Abstract

It is well-known that single H3N-HCl and H2O-HCl acid-base pairs do not react to form the ion pairs, H4N(+)Cl(-) and H3O(+)Cl(-), in isolation. On the basis of ab initio method, we propose a physical method of external electric field (Eext) to drive the proton transfer from acid (HCl) to base (NH3/H2O). Our results show that when Eext along the proton-transfer direction achieves or exceeds the critical electric field (Ec), the proton transfer occurs, such as, the Ec values of proton transfer for H3N-HCl and H2O-HCl are 54 × 10(-4) and 210 × 10(-4) au, respectively. And the degree of the proton transfer can be controlled by modulating the strength of Eext. Furthermore, we estimate the inductive strength of an excess electron (Ee) equivalent to the Eext = 125 × 10(-4) au, which is greater than the Ec (54 × 10(-4) au) of NH3-HCl but less than the Ec (210 × 10(-4) au) of H2O-HCl.
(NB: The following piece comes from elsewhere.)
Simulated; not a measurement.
{"formula": "Ca2Pt4Al3Si", "space_group": "P-4m2", "property": "Bader charges", "method": {"name": "r²SCAN, with Bader's analysis of the density", "program": "our DFT code", "known_error": "In our tests on over 100 crystals, our DFT code's and VASP's mean charges of an element differed by 0.01 e in the median, and by about 0.3 e at most, in perchlorates, where our DFT code's match a calculation with all the electrons."}, "notes": ["Sites are numbered by element in the order of the structure's list, and are given only where an element's atoms differ by 0.05 e or more.", "A Bader charge is not an oxidation state: in a salt it's usually smaller, and in an alloy it also counts how the atoms share the space.", "Our own script averages the atoms' charges, and gives any maximum of the density on a bond between two like atoms of a non-metal or metalloid to those atoms.", "Electrons between the atoms, as in an electride, count as an atom's unless the density has a maximum there.", "The values leave out spin–orbit coupling."], "values": {"mean_charges_e": {"Ca": 1.44, "Pt": -2.32, "Al": 1.91, "Si": 0.66}, "charges_of_unlike_sites_e": {"Pt1": -1.85, "Pt2": -1.86, "Pt3": -2.78, "Al1": 1.98, "Al2": 1.88}, "mean_basin_volumes_Å3": {"Ca": 13.2, "Pt": 30.1, "Al": 7.0, "Si": 13.9}}, "structure": {"cell": {"a": 4.173, "c": 10.439}, "sites": [["Ca", "2g", 0, 0.5, 0.256], ["Pt", "1a", 0, 0, 0], ["Pt", "1b", 0.5, 0.5, 0], ["Pt", "2g", 0, 0.5, 0.6285], ["Al", "1c", 0.5, 0.5, 0.5], ["Al", "2g", 0, 0.5, 0.8666], ["Si", "1d", 0, 0, 0.5]], "relaxed_in": "r²SCAN", "starting_structure": "a calculated one from the Alexandria database"}, "ground_state": {"method": "r²SCAN", "program": "our DFT code", "energy_above_hull_meV_per_atom": 32, "magnetic_order": "none"}, "run_times": {"this_property": ["Our DFT code, r²SCAN single point with Bader charges (10 atoms, 486 k-points): 29 s on 4 vCPUs (AMD EPYC)."]}}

This explains well the anion photoelectron spectroscopy [Eustis et al. Science 2008, 319, 936] that an excess electron can trigger the proton transfer for H3N-HCl but not for H2O-HCl. On the basis of the above estimation, we also predict that two excess electrons can induce H2O-HCl to undergo the proton transfer and form the ion pair H3O(+)Cl(-).